For his work to drive social and environmental change throughout his college career, Trevor Nelson, ’18 BSB, received the 2018 Tomato Can Loving Cup award, the most prestigious Carlson School award for an undergraduate student. Nelson was announced as the winner at the May 14 Carlson School commencement ceremony.

The trophy has been, per the engraving on its side, “presented annually to that person who in the course of the year has rendered the most distinctive service to the school” since alumnus Henry Hilton, ’29 BSB, cheekily fastened a tomato soup can to his mother’s wooden candlestick in 1929.

Nelson, a Supply Chain and Operations Management graduate, was on the executive board of Net Impact, whose mission is to empower a new generation to use business to drive social and environmental change throughout their career.
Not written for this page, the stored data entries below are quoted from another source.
Compound	Symmetry	Method	Highest phonon frequency [cm-1]
Sr5Ga6O14	Cmc21	ML-DFT (r2SCAN)	776
RbDy(TeO4)2	Pnna	ML-DFT (r2SCAN)	820
HgZnS2	Pna21	ML-r²SCAN+rVV10	332
CoSbS	Pbca	ML-DFT (r2SCAN)	373
PF5	P-1	ML-r²SCAN+rVV10	1077
Si2O3	R-3c	ML-DFT (r2SCAN)	1110
BaCO3	Pnma	ML-DFT (r2SCAN)	1552
Y5Nb7Si2P14	I4/mmm	ML-DFT (r2SCAN)	438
ML-r²SCAN gives Sn in Mo at 600 K a free energy of grain boundary segregation of -0.9 eV.
ML-r²SCAN gives Cu with O in solid solution (700 K) a free energy of grain boundary segregation of -0.8 eV.
ML-r²SCAN predicts that Ru with Au in solid solution (600 K) has a free energy of grain boundary segregation of -0.7 eV.
ML-r²SCAN gives Cu with H in solid solution (450 K) a free energy of grain boundary segregation of -0.2 eV.
ML-r²SCAN gives Au in Ru at 850 K a free energy of grain boundary segregation of -0.7 eV.
ML-r²SCAN predicts that H in hcp Co at 600 K has a free energy of grain boundary segregation of -0.2 eV.
ML-r²SCAN gives W with I in solid solution (800 K) a free energy of grain boundary segregation of -2.3 eV.
ML-r²SCAN predicts that Al with Zr in solid solution (800 K) has a free energy of grain boundary segregation of -0.4 eV.
ML-r²SCAN gives Cu with Te in solid solution (850 K) a free energy of grain boundary segregation of -0.9 eV.
ML-r²SCAN gives Co with P in solid solution (650 K) a free energy of grain boundary segregation of -0.9 eV.
ML-r²SCAN gives F solute in hcp Co at 600 K a free energy of grain boundary segregation of -1.1 eV.
ML-r²SCAN gives Ni with N in solid solution (550 K) a free energy of grain boundary segregation of -0.9 eV.
ML-r²SCAN gives Al with N in solid solution (850 K) a free energy of grain boundary segregation of -0.3 eV.
ML-r²SCAN gives Ni with Nb in solid solution (450 K) a free energy of grain boundary segregation of -0.6 eV.
ML-r²SCAN gives Si in Ni at 800 K a free energy of grain boundary segregation of -0.4 eV.
ML-r²SCAN predicts that Co with Cd in solid solution (400 K) has a free energy of grain boundary segregation of -0.7 eV.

# Surrogate-model predictions for real and hypothetical materials (not first-principles results)

We ran ML-DFT (r2SCAN) on tetragonal Cs2K2OBr2 in I4/mmm and found that its static dielectric constant κ is 8.7.

We ran ML-r2SCAN and HSE06 on orthorhombic SrYAl3O7 in Cmm2 and found that its static dielectric constant κ is 10.3.

When monoclinic CuGa(GeO4)2 in C2/m is calculated with ML-DFT (r2SCAN), the static dielectric constant κ is 19.3.

We ran ML-DFT (r2SCAN) on orthorhombic RbLa2CuTe4 in Cmcm and found that its static dielectric constant κ is 14.6.

When triclinic CuIn3Se5 in P1 is calculated with ML-r2SCAN and r2SCAN+rVV10, the static dielectric constant κ is 12.0.

We ran ML-r2SCAN and r2SCAN+rVV10 on monoclinic Cs4CrCuGe4As2S16 in P21/c and found that its static dielectric constant κ is 7.8.

We ran ML-r2SCAN+U and HSE06 on Pb2FeBiO7 in Imma and found that its static dielectric constant κ is 31.7.

When hexagonal PtS2 in P63mc is calculated with ML-r2SCAN and r2SCAN+rVV10, the static dielectric constant κ is 13.7.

crystal, symmetry, functional, index of refraction along c at a wavelength of 589 nm
BaCaAg2Te2F2, "P-1, triclinic", ML-r2SCAN shifted to the HSE06 gap, 2.65
C14H9CuN6Au, "Ama2, orthorhombic", ML-r2SCAN+rVV10 shifted to the HSE06 gap, 1.86
CuNiSnTe4O14, Ima2, ML-r2SCAN shifted to the HSE06 gap, 2.19
Li6BP3Br3N7, I4/m, ML-r2SCAN shifted to the HSE06 gap, 1.89
Na3FePd2O6, "P-1, triclinic", ML-r2SCAN+U shifted to the HSE06 gap, 2.41
BaSrPdO3, "C2/m, monoclinic", ML-r2SCAN shifted to the HSE06 gap, 2.19
CaGdAgTeS2, "Cmcm, orthorhombic", ML-r2SCAN+rVV10 shifted to the HSE06 gap, 2.91
K2NaCl2F2, Cmce, ML-r2SCAN shifted to the HSE06 gap, 1.72
YCuSnO2S, "Cmcm, orthorhombic", ML-r2SCAN shifted to the HSE06 gap, 2.80
wurtz-stannite Ag2CdGeS4, -, ML-r2SCAN shifted to the HSE06 gap, 2.69
NaRuO(P2O7), "P212121, orthorhombic", ML-r2SCAN+U shifted to the HSE06 gap, 2.48
Mg2LiI6, "P-31m, trigonal", ML-r2SCAN+U+rVV10 shifted to the HSE06 gap, 2.15
Sr2ZnSe3, "Pnma, orthorhombic", ML-r2SCAN shifted to the HSE06 gap + SOC, 2.51
CsNp(PO4)2, "P-3, trigonal", ML-r2SCAN shifted to the HSE06 gap, 1.78
Rb4PoTe, P4/mmm, ML-r2SCAN+rVV10 shifted to the HSE06 gap, 2.11
Ba3In2Se6, "C2/c, monoclinic", ML-r2SCAN+rVV10 shifted to the HSE06 gap, 2.58
SrAg2(CO3)2, R-3, ML-r2SCAN shifted to the HSE06 gap, 1.65
GdScSeO6, "Cm, monoclinic", ML-r2SCAN+U shifted to the HSE06 gap, 1.99
Cs2MgI2Cl2, "I4/mmm, tetragonal", ML-r2SCAN+rVV10 shifted to the HSE06 gap, 1.86
LaBiOSe2, P4/nmm, ML-r2SCAN shifted to the HSE06 gap + SOC, 3.26
Ag4Hg2SeSBr4, "Pca21, orthorhombic", ML-r2SCAN+rVV10 shifted to the HSE06 gap, 2.55
Ba3SrTa2TeO12, "R3m, rhombohedral", ML-r2SCAN shifted to the HSE06 gap, 2.04
K2LiNp3O12, R-3m, ML-r2SCAN shifted to the HSE06 gap + SOC, 2.03
K6Mn2Hg3Ge3Te14, "P-1, triclinic", ML-r2SCAN+rVV10 shifted to the HSE06 gap, 3.33
Sr5Li2Se2O4, "P-3, trigonal", ML-r2SCAN+rVV10 shifted to the HSE06 gap, 2.04
BeBAs3H4O7, "P1, triclinic", ML-r2SCAN+rVV10 shifted to the HSE06 gap, 1.74
K2RbVS4, "I-42m, tetragonal", ML-r2SCAN+rVV10 shifted to the HSE06 gap, 2.38
BaCO3, "Pnma, orthorhombic", ML-r2SCAN shifted to the HSE06 gap, 1.65
Ho2Si2O7, "Pnma, orthorhombic", ML-r2SCAN shifted to the HSE06 gap, 1.74
AgAlCl4, "P-42c, tetragonal", ML-r2SCAN shifted to the HSE06 gap, 1.71
Ag2RbTaTe4, "I-42m, tetragonal", ML-r2SCAN+rVV10 shifted to the HSE06 gap, 3.50
C6H10N4O, P3121, ML-r2SCAN shifted to the HSE06 gap, 1.70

{"formula": "rhombohedral calcium cyanamide (01-12)/cubic boron nitride (110) heterojunction, fit 2", "xc": "ML-r²SCAN+rVV10 with HSE06 band edges", "VBO (film − the substrate) [eV]": 0.2}
{"formula": "cubic lithium chloride (100)/tetragonal copper indium diselenide (110) heterojunction", "xc": "ML-r²SCAN+rVV10 with HSE06 band edges", "VBO (film − the substrate) [eV]": -3.0}
{"formula": "P63/mmc MgMoN2(0001) on Pnma YCuS2(100)", "xc": "ML-r²SCAN+rVV10 with HSE06 band edges", "VBO (film − the substrate) [eV]": 2.1}
{"formula": "rhombohedral Ba2BiSbO6(11-20)/C-type dysprosium oxide (110) heterojunction", "xc": "ML-r²SCAN+rVV10 with HSE06 band edges", "remark": "4f levels left out", "VBO (film − the substrate) [eV]": 1.4}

# Surrogate-model predictions for possibly hypothetical materials (not calculations)

With ML-r2SCAN+rVV10, we obtain for 77.3SiO2–18.4Al2O3–4.3P2O5 glass (mol%) (remark: a learned potential made the glass) a modulus of elasticity of 74 GPa.
With ML-r2SCAN+rVV10, we obtain for Ba8Cu2Rh (space group No. 189) an estimated energy gap of 0.00 eV.
With ML-r2SCAN meta-GGA, we obtain for Al3Cu4La2Sn (space group No. 115) a shear modulus of 39.9 GPa.
Calculations on the In0.8125Ga0.1875As0.5P0.5/Hg0.625Zn0.25Mg0.125S interface, (001) orientation, at the in-plane lattice constant of InP0.3125Sb0.6875 with ML-HSE06 + SOC (remark: this method failed a lab check) yield a ΔE_c (Hg0.625Zn0.25Mg0.125S relative to In0.8125Ga0.1875As0.5P0.5) of -0.23 eV.
With ML-r2SCAN meta-GGA, we obtain for Mo3SiC (space group Cmcm) (remark: without LO-TO splitting) a highest Γ-point phonon frequency of 692 1/cm.
With ML-r2SCAN+rVV10, we obtain for ZrNbTe4 in bilayer form (remark: this method failed a lab check) a work of adhesion (W_ad) of 0.364 J m⁻².
With ML-r2SCAN+U, we obtain for BaBiCoO4 (space group No. 2) a hole effective mass of 12.3 m_e.
Calculations on Mo4Ta3Zn (space group No. 123) with ML-r2SCAN meta-GGA yield a bulk elastic modulus of 223 GPa.
With ML-r2SCAN+rVV10, we obtain for the (110) surface of In3AlO6 (space group Pna21) a valence band maximum below the vacuum level of 6.22 eV.
With ML-r2SCAN meta-GGA, we obtain for AgLiO12P4Rb2 (space group No. 43) (temperature: 300) a Tr(κ_L)/3 of the isotopically pure material at 300 K (BTE, r2SCAN functional) of 0.74 W/m·K.
With ML-r2SCAN meta-GGA, we obtain for AuInSe4Si (space group No. 82) (temperature: 300) a Tr(κ_L)/3 of the isotopically pure material at 300 K (BTE, r2SCAN functional) of 0.70 W/m·K.
With ML-r2SCAN+rVV10, we obtain for ZrS2 monolayer contacted by AuAl2(111) an ideal work of separation (unrelaxed) of 1.03 J m⁻².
According to ML-r²SCAN+rVV10 with HSE06 band edges, the LaGa2 (0001)/InP (110) contact (remark: this method failed a lab check) has an electron barrier of 0.32 eV.

At the ML-HSE06 + spin-orbit coupling level, InAs0.4375P0.5625/InP on MgS0.1875Se0.8125(110) (remark: this method failed a lab check) shows an electron barrier from the first layer into the second of 0.16 eV.

At the ML-r²SCAN+rVV10 with HSE06 band edges level, I-42d ZnSnP2(110) on Pbam PbZrO3(001) shows a valence offset (film less substrate) of 1.52 eV.

At the ML-hybrid DFT (HSE06) level, Br4MoO2Tl2 [C2/m] shows an estimated band gap of 1.77 eV.

At the ML-r²SCAN+rVV10 level, a-Hf0.68La0.27Al0.05O0.41N0.95 (remark: a learned potential made the glass) shows a formation energy of -2.28 eV/atom.

According to ML-DFT (r2SCAN), HfPd3 on AlGaAs2(110) has an interface energy of 1.10 J/m².

According to ML-DFT (r2SCAN), a (2 1 1)-oriented surface of yttrium antimonide Y3Sb4 [P4/mmm] has a surface energy of 0.70 J/m².

At the ML-r²SCAN with HSE06 band edges level, Ge (111) contacted by La2Ni3 (remark: this method failed a lab check) shows an electron barrier of 0.49 eV.

At the ML-r²SCAN+rVV10 with HSE06 band edges level, the Na (100)/MgBr2 (0001) contact (remark: this method failed a lab check) shows an electron barrier of 0.10 eV.

At the ML-DFT (r2SCAN) level, the Tc-Os-Al compound Tc4Os3Al [P-6m2] shows an estimated band gap of 0.00 eV.

At the ML-DFT (r2SCAN) level, Ba17O42Sb8Tc2 [Cm] shows a formation energy of -2.43 eV per atom.

According to ML-DFT (r2SCAN), a (1 0 3)-oriented surface of La-Ir-In compound LaIr2In2 [I4/mmm] has a work function of 3.94 eV.

According to ML-r²SCAN+rVV10 with HSE06 band edges, Fd-3m LaRu2(110) on Pm-3m BaSnO3(100) (remark: this method failed a lab check) has an electron barrier of -0.67 eV.

At the ML-r²SCAN+rVV10 with HSE06 band edges level, the Au (111)/SrO (110) (rock salt type) interface shows an electron barrier of 2.49 eV.

At the ML-DFT (r2SCAN) level, the Sc-Ru-Zn compound Sc2Ru3Zn [P63/mmc] shows a bulk modulus of 168 GPa.

At the ML-r²SCAN+rVV10 level, Na2Sr3P4 [P21/c] shows a bulk modulus of 44.1 GPa.

According to ML-DFT (r2SCAN), MnCo2In8 [C2/m] has a bulk modulus of 63 GPa.

At the ML-DFT (r2SCAN) level, Cu and Y on each other's sites in YCu3Al2 [P6/mmm] (charge: 0) shows an energy to exchange two nearby atoms of 3.03 eV.

At the ML-r²SCAN+rVV10 level, the Co (0001)/Ta-terminated Ta2N (0001) (ε-Fe2N type) interface (remark: this method failed a lab check) shows a work of separation of 5.52 J/m².

At the ML-HSE06 + spin-orbit coupling level, the Al0.0625Ga0.9375P0.5Sb0.5/ZnS1−xTex (x = 0.3125) heterojunction, (110) orientation, at the in-plane lattice constant of Zn0.5Mg0.5S (remark: this method failed a lab check) shows a hole barrier from the first layer into the second of 1.07 eV.

At the ML-r²SCAN with HSE06 band edges level, SiGe (001) contacted by Rh2Si (remark: this method failed a lab check) shows an electron barrier of 0.75 eV.

According to ML-DFT (r2SCAN), a (1 0 3)-oriented surface of CLaSi2V2 [P4/mmm] has a work function of 3.70 eV.

According to ML-DFT (r2SCAN), a solid solution of iodine in platinum at a temperature of 400 K has a free energy of segregation to grain boundaries of -1.11 eV.

At the ML-DFT (r2SCAN) level, V3Bi2PO11 [Amm2] shows a hole mass of 3.3 m_e.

Machine-learning estimates for known or invented materials.

* amorphous Si0.9La0.06B0.04O1.44N0.34: ML-r²SCAN with HSE06's shift (remark: a learned potential made the glass; this method failed a lab check) predicted Eg (Tauc) 5.69 eV
* Cd (0001) coating on Si-terminated Ti3SiC2 (0001): ML-r²SCAN+rVV10 (remark: this method failed a lab check) interfacial work of separation 1.45 J/m2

At the ML-r2SCAN+rVV10 shifted to the HSE06 gap level, F6 Te1 [Pnma, orthorhombic] shows a V_d of 80.

At the ML-r2SCAN+rVV10 shifted to the HSE06 gap level, Ge1 Na6 S4 [P63mc, hexagonal] shows a V_d of 8.4.

According to ML-r2SCAN shifted to the HSE06 gap, K1 O8 Sm1 Te2 [C2/c, monoclinic] has a V_d of 35.3.

At the ML-r2SCAN shifted to the HSE06 gap level, Ti3GePdO10 [P-3] shows a V_d of 12.2.

According to ML-r2SCAN+rVV10 shifted to the HSE06 gap, Br6 Gd1 Na3 [C2, monoclinic] has a V_d of 43.2.

At the ML-r2SCAN+rVV10 shifted to the HSE06 gap level, C6H8Br2HgN2 [P-1, triclinic] shows a V_d of 23.2.

According to ML-r2SCAN with independent particles and G0W0's gap, Hf3O3N2 [Cmcm] has a V_d of 32.5.

At the ML-r2SCAN+U shifted to the HSE06 gap level, Mn1 Na2 O6 Te1 [R3, rhombohedral] shows a V_d of 18.1.

According to ML-r2SCAN+rVV10 shifted to the HSE06 gap, ordered Hg0.25Cd0.75Br2 [R-3m, rhombohedral] has a V_d of 20.1.

At the ML-r2SCAN+U shifted to the HSE06 gap level, Cs1 F6 Mg1 Sc1 [P1, triclinic] shows a V_d of 87.

At the ML-r2SCAN+rVV10 shifted to the HSE06 gap level, PC2NO4F8 [C2/c] shows a V_d of 44.6.

According to ML-r2SCAN shifted to the HSE06 gap + SOC, In(CN2)F [Cmmm] has a V_d of 24.9.

According to ML-r2SCAN+rVV10 shifted to the HSE06 gap, Na3PuP2S8 [P21/c] has a V_d of 23.3.

At the ML-r2SCAN shifted to the HSE06 gap level, Na2HgPdF6 [P1] shows a V_d of 29.7.

At the ML-r2SCAN shifted to the HSE06 gap level, Hg1 Mg2 S4 Zn1 [Pmn21, orthorhombic] shows a V_d of 13.6.

According to ML-r2SCAN+rVV10 shifted to the HSE06 gap, Rb2K2CaBr6 [C2/m] has a V_d of 36.9.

Learned estimates of DFT results for known or invented materials (not first-principles results).

Na3Sc2SbTe4Se2 (Pnma), (110) surface by ML-r2SCAN+rVV10 -> VBM depth below vacuum 4.8 eV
# Output of a DFT surrogate for known or invented materials (not calculations)

crystal & space group & case & functional & remark & result \\
\hline
MgGeO3 & Cmcm & Al_Mg & ML-DFT-HSE06 & further charges may be stable & (1+/0) donor level above the valence band 4.79 eV \\
K2PdCl6(111) (Fm-3m)/Si(100) (Fd-3m) heterojunction & - & - & ML-r2SCAN+rVV10 with HSE06 band edges & - & hole barrier from K2PdCl6 into Si -1.20 eV \\
K2Ce4TlCrBr16 & P4bm & - & ML-r2SCAN+U+rVV10 & - & estimated electronic band gap 0.96 eV \\
Rb8Sr8Br7Cl16F & Amm2 & - & ML-DFT-HSE06 & - & estimated electronic band gap 5.97 eV \\
Ba3Al4O9 & R3 & - & ML-HSE06, on the structure from r2SCAN & - & high-frequency dielectric constant (HSE06) 2.86 \\
ScVSi & P4/nmm & - & ML-DFT-r2SCAN & - & formation enthalpy -0.68 eV atom⁻¹ \\
GaAs/In0.375Al0.625As0.6875Sb0.3125 heterojunction, strained to GaAs (001) & - & - & ML-HSE06 + spin-orbit coupling & this method failed a lab check & electron barrier from GaAs into In0.375Al0.625As0.6875Sb0.3125 0.15 eV \\
amorphous FeHfB (atomic ratio Fe:Hf:B = 75:9:16) & - & - & ML-DFT-r2SCAN & a learned potential made the glass & ΔEf 0.01 eV atom⁻¹ \\
R32 Ni3Se2(10-11) on F-43m GaN(110) & - & - & ML-r2SCAN+rVV10 with HSE06 band edges & this method failed a lab check & Schottky barrier height for electrons 1.04 eV \\
MoN contact on AlN(000-1) & - & - & ML-DFT-r2SCAN & - & interfacial energy σ -2.11 J/m2 \\
NaLa2SbO6(11-2) surface & P21/c & - & ML-DFT-r2SCAN & - & IP 5.82 eV \\
SO3(11-20) surface & R3 & - & ML-DFT-r2SCAN & - & surface formation energy 0.04 J/m2 \\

Properties predicted by machine learning for materials that may not exist (not first-principles results).

Task: estimate the ML-r2SCAN+U shifted to the HSE06 gap result for TlTiP2O7 in P21/c.
Answer: ideal solar conversion efficiency of a 0.5 micron thick PV cell without phonon-assisted absorption 0.8 %

Q: What does ML-r2SCAN+rVV10 shifted to the HSE06 gap give for KPuHBr6 in P1?
A: The ideal solar conversion efficiency of a 0.5 micron thick PV cell without phonon-assisted absorption is 19.1 %.

Q: What does ML-r2SCAN shifted to the HSE06 gap give for SrFe2Ti2O8 in P-3?
A: The ideal solar conversion efficiency of a 0.5 micron thick PV cell without phonon-assisted absorption is 0.0 %.

Q: What does ML-r2SCAN+rVV10 shifted to the HSE06 gap give for C4H10Cl4O2W in P1?
A: The ideal solar conversion efficiency of a 0.5 micron thick PV cell without phonon-assisted absorption is 7.8 %.

Task: estimate the ML-r2SCAN shifted to the HSE06 gap result for NaYO2 in I41/amd.
Answer: ideal solar conversion efficiency of a 0.5 micron thick PV cell without phonon-assisted absorption 0.0 %

Task: estimate the ML-r2SCAN shifted to the HSE06 gap result for La3TbBeS7 in P63.
Answer: ideal solar conversion efficiency of a 0.5 micron thick PV cell without phonon-assisted absorption 5.1 %

Task: estimate the ML-r2SCAN+rVV10 shifted to the HSE06 gap result for ZrHTeCl in R3m.
Answer: ideal solar conversion efficiency of a 0.5 micron thick PV cell without phonon-assisted absorption 10.6 %

Q: What does ML-r2SCAN shifted to the HSE06 gap + SOC give for Li2BiWO4(PaO4) in Ibca?
A: The ideal solar conversion efficiency of a 0.5 micron thick PV cell without phonon-assisted absorption is 0.1 %.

# Neural-network predictions for materials that may not exist (not simulated directly)

Task: estimate the ML-r2SCAN+rVV10 result for amorphous Zn62Ba26In12 oxide (remark: a learned potential made the glass).
Answer: density 5.72 g cm⁻³

Task: estimate the ML-hybrid DFT (HSE06) result for cubic CsBiTeO6 (#214).
Answer: optical dielectric constant 3.41

Task: estimate the ML-DFT (r2SCAN) result for Y5Ga2Ge2 (Cmce).
Answer: formation enthalpy -0.81 eV/atom

Task: estimate the ML-DFT (r2SCAN) result for tetragonal Y5Si3 (#140).
Answer: formation enthalpy -0.73 eV/atom

Task: estimate the ML model of a dielectric-dependent hybrid + spin-orbit coupling result for the junction between KTa0.25Nb0.75O3 and SrSnO3 (substrate: PbHfO3(001)) (remark: this method failed a lab check).
Answer: valence band offset E_v(KTa0.25Nb0.75O3) − E_v(SrSnO3) 0.80 eV

Q: What does ML-DFT (r2SCAN) give for orthorhombic ZrZnAsN (#59)?
A: The r2SCAN-calculated ε_inf is 13.1.

Q: What does ML-DFT (r2SCAN) give for the rhombohedral CdTiO3 (0001) surface (#148)?
A: The ionization potential is 5.82 eV.

Q: What does ML-r2SCAN+rVV10 on a learned potential's paths give for Li interstitial migration in tetragonal LiLa3As2Te2 (#115) (ion charge: 1, path: the easiest)?
A: The migration energy is 0.53 eV.

Task: estimate the ML-r2SCAN with HSE06's shift result for melt-quenched amorphous Si0.74Hf0.26O1.17N0.55 (remark: a learned potential made the glass; this method failed a lab check).
Answer: estimated Tauc gap 4.48 eV

Q: What does ML-DFT (r2SCAN) give for TaNbBi2Se2 (Imm2)?
A: The shear modulus is 36.0 GPa.

Q: What does ML-DFT (r2SCAN) give for GdInWO6 (Pna21)?
A: The electron band mass is 2.59 mₑ.

Task: estimate the ML-r2SCAN with HSE06 band edges result for a NiP3/GaN(10-10) Schottky contact (remark: this method failed a lab check).
Answer: Schottky barrier Φ_n 0.69 eV

Task: estimate the ML-DD-RSH-CAM result for a vacant Li site (Va_{Li}) in monoclinic LiCdScS3 (#8) (remark: further charges may be stable).
Answer: (1−/0) acceptor level above the valence band 0.47 eV

Task: estimate the ML-DFT (r2SCAN) result for a-Fe63Ta17Hf12P8 (at.%) (remark: a learned potential made the glass).
Answer: density 10.78 g cm⁻³

Task: estimate the ML-r2SCAN+rVV10 result for the trigonal Pt2CuSn2 (10-12) surface (#164).
Answer: work function Φ 4.71 eV

Q: What does ML-DFT (r2SCAN) give for orthorhombic LaMgCu10 (#47)?
A: The plasma energy ħω_p is 4.85 eV.

Task: estimate the ML-r2SCAN+rVV10 result for melt-quenched amorphous Nb2O5–HfO2–Ga2O3 (41.2 mol% Nb2O5, 52.9 mol% HfO2, 5.9 mol% Ga2O3) (remark: a learned potential made the glass).
Answer: Young's modulus 92 GPa

Task: estimate the ML-r2SCAN+rVV10 result for monoclinic Sb2AsP3 (#7).
Answer: estimated bandgap 0.00 eV

Q: What does ML-hybrid DFT (HSE06) give for the monoclinic Sc2Se2Te (131) surface (#12) (from the bulk band edges)?
A: The ionization potential is 5.28 eV.

Task: estimate the ML-r2SCAN, from the Fermi surface result for hexagonal Ti6PdSe2 (#189).
Answer: mean intraband plasma frequency 2.66 eV

Task: estimate the ML-PBEsol + spin-orbit coupling result for AuGe2 (Fm-3m).
Answer: intrinsic resistivity at 300 K 20.7 uOhm cm

Task: estimate the ML-r2SCAN+rVV10 with HSE06 band edges result for I-42m Cu2HgGeS4(103) with a Pm-3m Pd3Sn(100) overlayer (remark: this method failed a lab check).
Answer: Schottky barrier Φ_n 0.38 eV

Q: What does ML-DFT (r2SCAN) give for monoclinic SnCoBr5 (#4)?
A: The shear modulus is 3.84 GPa.

Task: estimate the ML-HSE06 + spin-orbit coupling result for the junction between GaAs and In0.75Al0.25As0.4375P0.5625 (substrate: InAs0.875P0.125(001)) (remark: this method failed a lab check).
Answer: conduction band offset E_c(In0.75Al0.25As0.4375P0.5625) − E_c(GaAs) 0.34 eV

Q: What does ML-r2SCAN+rVV10 give for the (010) face of orthorhombic BiO(IO3) (#29)?
A: The ionization potential is 6.39 eV.

Task: estimate the ML-hybrid DFT (HSE06) result for a vanadium-for-Cd substitution in tetragonal Cd4TeSe2S (#121) (remark: further charges may be stable).
Answer: (0/1+) donor level above the valence band 1.12 eV

Task: estimate the ML-DFT (r2SCAN) result for LiScSi2 (Cmcm).
Answer: intrinsic resistivity at 300 K 30.0 uOhm cm

Task: estimate the ML-r2SCAN+rVV10 result for RuAl(110) on WO3(−101) (remark: this method failed a lab check).
Answer: W_sep 0.90 J/m²

Q: What does ML-r2SCAN+rVV10 give for ThLaTe6 (2L) (remark: this method failed a lab check)?
A: The work of separation W_sep is 0.364 J/m².

Task: estimate the ML-RPBE result for the (10-11) surface of NaNb6Ge6 (P6/mmm).
Answer: ΔE_H (RPBE) -0.63 eV

Q: What does ML-hybrid DFT (HSE06) give for TiSi3 (I4/mmm)?
A: The estimated bandgap is 0.00 eV.

Q: What does ML-DFT (r2SCAN) give for a TiSb/Ge(111) Schottky contact?
A: The interface energy is 0.62 J/m².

He also served as co-coordinator, sustainability chair, and dinner chair for this year’s Business Week executive board, where he pioneered a zero-waste initiative across 12 events. That resulted in a year-over-year decrease in total waste.

Nelson was also an honors research assistant, held an internship with Embu County Ministry of Co-operative Development and Marketing in Kenya, and had two procurement internships with Supervalu, Inc. — all while maintaining a 3.81 GPA.

“Trevor has remarkable character,” one nominator wrote. “He is humble, influential, passionate, and puts others in front of himself. His compassion, seen in Net Impact and throughout Carlson, proves how worthy he is.”

Nelson will continue his mission to solve global sustainability issues as an agribusiness coordinator in Uganda with the Peace Corps.

By winning the award, Nelson is eligible for a half-tuition scholarship to the Carlson School Full-Time MBA program following two years of professional work experience.